So it turns out that Monsignor Tim spilled his guts early on to the FBI and only later decided that he didn’t have any obligation to testify to the Grand Jury. How odd. Here we thought it was all about the first amendment. Hamsher and Huffingtonwere both in the courtroom today and have the strange story.

This revelation makes it all the more shameful that the widely respected reporter and analyst who hosts Meet The Press could tell the FBI what he knew about the Libby leak but never informed the public. Apparently he wasn’t protecting his sources from government intrusion, he was protecting them from public embarrassment.

Tonight the Lehrer News Hour featured Tim Ruttan, the media critic of the LA Times and another media observer to talk about the Libby trial and what it reveals about the way journalism is practiced in Washington. I thought Ruttan nailed it:

Q: Tim, why don’t you start with an overview. What do you see?

Ruttan: I think we see the picture of a certain strata of the Washington press corps which has a certain relationship with people in the administration at its highest level based on access and mutual convenience. It’s not a pretty picture…

Q: Tim, one of the issues is who talks to whom, and when? And some people see this as a question of whether the press, and you’ve just alluded to this, of whether the press and the people in the government are too cozy. Play that out, spin that out for us a bit. Tell me what you see, how do you see it playing out in the Libby case?
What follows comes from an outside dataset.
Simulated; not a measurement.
{"formula": "Pd7GaAs2", "space_group": "I4/mmm", "property": "orbital make-up of the electronic states", "method": {"name": "r²SCAN, with Löwdin's projections of the states", "program": "our DFT code", "known_error": "In our tests on 61 crystals, our DFT code and VASP agreed within 0.05 eV on a centre and 1 point on a share nine times in ten, but another choice of orbitals often changes a share by 10 to 60% of itself, and typically moves a centre by 0.1 eV, or by 0.3 for an early metal's d and 0.7 for a metal's p."}, "notes": ["Our DFT code projects the states on free atoms' orbitals, made orthogonal by Löwdin's method, and our own script averages over energy, so counts and shares are approximate.", "A shell's centre is the mean energy of the middle 80% of its filled states, over all its element's atoms, and its marks are the means around their 10% and 90% points. Its count includes its share of the bonds, so a formally empty shell has one too.", "Energies are from the Fermi level, and states are counted down to −12 eV, or −17 for Ga 4s, Ga 4p, As 4s and As 4p. A shell may have gaps between its marks, so its centre is a mean and needn't be a level. Weight in a distant band can pull a mark far out, and the centre too.", "Densities of states are of both spins, and are converged to about 5%, except beside narrow peaks and in dips. Those at the Fermi level are averaged over about 0.1 eV, so beside a steep edge they take in its tail.", "The rest of the states lies in shells that aren't named, such as most elements' outer s, or in no orbital, as between the atoms. Most metals' empty p shells aren't projected on, so their neighbours' counts and shares take in part of that weight."], "structure": {"cell": {"a": 3.966, "c": 20.183}, "sites": [["Pd", "2a", 0, 0, 0], ["Pd", "4d", 0, 0.5, 0.25], ["Pd", "8g", 0, 0.5, 0.0949], ["Ga", "2b", 0, 0, 0.5], ["As", "4e", 0, 0, 0.1698]], "relaxed_in": "r²SCAN", "starting_structure": "a calculated one from the Alexandria database"}, "values": {"filled_shells": {"Pd 4d": {"electrons_per_atom": 9.2, "centre_eV": -3.26, "lower_mark_eV": -5.4, "upper_mark_eV": -1.5}, "Ga 4s": {"electrons_per_atom": 1.2, "centre_eV": -6.77, "lower_mark_eV": -8.5, "upper_mark_eV": -1.1}, "Ga 4p": {"electrons_per_atom": 2.0, "centre_eV": -3.93, "lower_mark_eV": -6.0, "upper_mark_eV": -1.1}, "As 4s": {"electrons_per_atom": 1.6, "centre_eV": -12.27, "lower_mark_eV": -13.1, "upper_mark_eV": -5.0}, "As 4p": {"electrons_per_atom": 3.5, "centre_eV": -4.91, "lower_mark_eV": -6.6, "upper_mark_eV": -1.0}}, "states_at_the_fermi_level_per_eV_per_atom": 0.29, "mean_states_per_eV_per_atom_in_ranges_from_the_fermi_level": {"−1.5 to 0 eV": 0.53, "−0.3 to 0 eV": 0.31, "0 to 0.3 eV": 0.4, "0 to 1.5 eV": 0.4}, "shares_at_the_fermi_level_percent": {"Pd 4d": 51, "As 4p": 27, "Ga 4p": 6, "Ga 4s": 3, "As 4s": 3, "the rest": 10}, "states_at_the_fermi_level_per_eV_per_atom_of_its_element": {"Pd 4d": 0.21, "Ga 4s": 0.093, "Ga 4p": 0.17, "As 4s": 0.044, "As 4p": 0.4}}, "ground_state": {"method": "r²SCAN", "program": "our DFT code", "energy_above_hull_meV_per_atom": 31, "magnetic_order": "none"}, "notes_on_the_results": {"notes": ["Within 1.5 eV of the Fermi level the density of states, per eV and atom and averaged over about 0.1 eV, is highest (0.92) at −1.20 eV. Within 1.5 eV of the Fermi level it is lowest (0.29) at −0.05 eV."]}, "run_times": {"this_property": ["Our DFT code, r²SCAN single point with density of states (10 atoms, 9×9×9 k-mesh, 17×17×17 k-mesh for the density of states): 33 s on 16 vCPUs (AMD EPYC)."]}}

Ruttan: Well, I think it plays out in a very interesting way because if you stand back from what occurred during those months, you have the picture of a number of high level Washington correspondents, very fine news organizations, who were essentially missing the story in the interests of preserving their access. I don’t think that one person in 50,000 really cared what the identiy of Ambassador Wilson’s wife might or might not have been. I do think that a large number of people might have been interested in the story of how the white house, especially the office of the vice president, had set out in a systematic way to discredit a prominent critic of the administration’s rationale for going into the war in Iraq. That’s a real story, but that wasn’t the story that was being told because these reporters were willing parts of that effort to discredit Ambassador Wilson.

We DFH bloggers have been ranting about just that since the details first emerged. All these famous, respected journalists were babbling incessantly about “the case” and almost none of them were telling the real story. It has taken putting them under oath in a federal trial to finally tell the public what they know about the most powerful people in the US government smearing a critic.

Can we all see what’s wrong with this picture?